Glossary term

Union recycling capacity

A CRMA capacity metric for Union-based recycling operations that produce secondary raw materials from strategic raw-material waste streams.

1 official sourceSingle-source term

What does Union recycling capacity mean?

Union recycling capacity is a secondary-supply metric. It asks how much strategic raw material can be recovered from waste inside the Union, not whether a product contains recycled content or whether a recycler exists.

Source context

This page is anchored in CRMA Article 2, point 11. It covers recycling operations for strategic raw materials after re-processing, including the sorting and pre-treatment of waste and its processing into secondary raw materials, located in the Union.

Official definitions by source

EU Critical Raw Materials Act

Regulation (EU) 2024/1252 establishing a framework for ensuring a secure and sustainable supply of critical raw materials

an aggregate of the maximum annual production volume of recycling operations for strategic raw materials after re-processing, including the sorting and pre-treatment of waste, and its processing into secondary raw materials, located in the Union

CRMA Article 2 source-specific definition layer.
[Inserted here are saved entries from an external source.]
r²SCAN+SOC gives Sn2Ge7Si3 in No. 156 an atomic volume of 24.0 Å³/atom.

PET-OMat-S (machine-learned potential) gives B2NP in No. 115 (+1.2% (110) biaxial strain) an average lattice thermal conductivity at room temperature of 58.83 W/mK, a κ_L perpendicular to c at room temperature of 62.60 W/mK, a c-axis κ_lat at room temperature of 51.29 W/mK and an average lattice thermal conductivity of the isotopically pure crystal at room temperature of 61.77 W/mK.

DD-RSH-CAM predicts that SrMgTi2N4 in P4mm has a computed min. direct gap of 2.196 eV.

hybrid DFT (HSE06) gives TaNbAl4 in F-43m (remark: doubtful: it includes the strain energy of another functional's geometry) a formation energy from the elements of -0.27 eV per atom.

HSE12s predicts that ordered Mo2.5W0.5Co in No. 115 has a net spin moment of 0.75 μ_B/atom.

vdW-DF-cx gives anti-rutile dititanium nitride a mean density of states in a window of roughly ±0.2 eV centred on E_F of 0.481 states/eV per atom.

PET-MAD-S 1.6 (machine-learned potential) gives V5Pd in No. 65 a lowest zone-center optical phonon frequency (negative if imaginary) of 136.3 cm⁻¹.

LAK predicts that LiTaTe2 in No. 194 (remark: doubtful) has a conduction-band effective mass of 0.48 mₑ.

DFT (PBEsol) gives Ga4N2AsSb in No. 156 a mean density of states in a window of roughly ±0.2 eV centred on E_F of 0.229 states/eV per atom.

hybrid DFT (HSE06) gives Rb2CuAuC4 in No. 47 (under an applied pressure of 1 GPa) a unit-cell parameter a of 4.919 Å, a cell length b of 5.161 Å, a c of 7.981 Å, a crystal density of 3.929 g/cm³, a mean nearest-neighbour distance of 1.905 Å and a shortest bond length from C to its first coordination sphere of 1.232 Å.

DFT (PBEsol) predicts that NaLiCdTiO4 in No. 82 has a conduction-band effective mass of 0.67 mₑ.

BEEF-vdW predicts that InSbSeTe2 in No. 12 (under uniaxial strain of +3% in the [010] direction, other dimensions fixed) has an E_strained − E_unstrained of 4.597 meV per atom and a uniaxial stress (+ tensile, − compressive) of 1.448 GPa.

DFT (r2SCAN) predicts that Lu6AlGaN2 in No. 225 (using the Sc6AlGaN2 cell parameters) has a mean nearest-neighbour distance of 2.375 Å and an avg. NN distance at the Lu site (2 neighbors) of 2.193 Å.

DFT (r2SCAN) predicts that MgCd3Hg2Te6 in No. 156 (under uniaxial strain of +3.6% in the [1-100] direction, other dimensions fixed) has a computed bandgap of 0.34 eV.

hybrid DFT (HSE06) predicts that ordered AlAs0.5Sb0.5 in No. 156 has a computed bandgap of 0.97 eV.

hybrid DFT (HSE06) predicts that AlAsO4 in P3121 (-0.75% biaxial strain in the (0001) plane) has an atomic volume of 14.1 Å³/atom. In experiments on unstrained AlAsO4 (P3121), the volume is 13.63 Å³/atom (293 K, diffraction).

DFT (PBEsol) gives InGa2AlN2As2 in No. 8 a B_0 of 102 GPa.

RS-DDH predicts that Ca6PtO8 in No. 225 has a computed bandgap of 4.53 eV.

hybrid DFT (HSE06) gives In4N3As in No. 6 an atomic volume of 18.1 Å³/atom.

CHGNet 0.3.0 (machine-learned potential) predicts that K2CoF2Br2 in No. 12 (+2% (001) biaxial strain) has an atomic volume of 23.9 Å³/atom.

DFT (r2SCAN) predicts that tantalum diphosphide in No. 2 has a Debye temperature from elastic constants of 498.9 K.

hybrid DFT (HSE06) predicts that ScAl2N3 in P-6m2 (+0.75% uniaxial strain along [1-100]) has an avg. transverse strain ε_T of -0.264 %.

SevenNet-l3i5 (machine-learned potential) gives Pb2CdSSe2 in No. 44 a formation energy from the elements of -0.53 eV per atom.

WC predicts that Y2Ir2In in No. 71 has a mean density of states in a window of roughly ±0.2 eV centred on E_F of 0.685 states/eV per atom.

Reference: Article 2, point 11

View official source

Definition status

Reviewed public draft page. Aligns with CRMA capacity/supply-chain policy: separates extraction, processing, recycling, demand baselines, material flows, exploration stages, and strategic-stock evidence.

Practical application

Implementation records should capture recycling facility, secondary raw material, input waste stream, capacity figure, annual output, operator, Member State, recovery technology, calculation basis, reporting year, and link to annual-consumption benchmark.

Minespider commentary

Union recycling capacity is the recycling-capacity control for CRMA evidence. It should connect waste streams, facilities, recovered materials, technology routes, annual volumes, and the 25% benchmark so secondary-supply claims are traceable to actual recovery capacity.

Common confusions

  • Confusing recycling capacity with recycled content in a downstream product.
  • Counting waste collection or sorting capacity as strategic-raw-material recycling capacity.
  • Using a facility name without input waste stream, recovered material, technology route, and annual capacity evidence.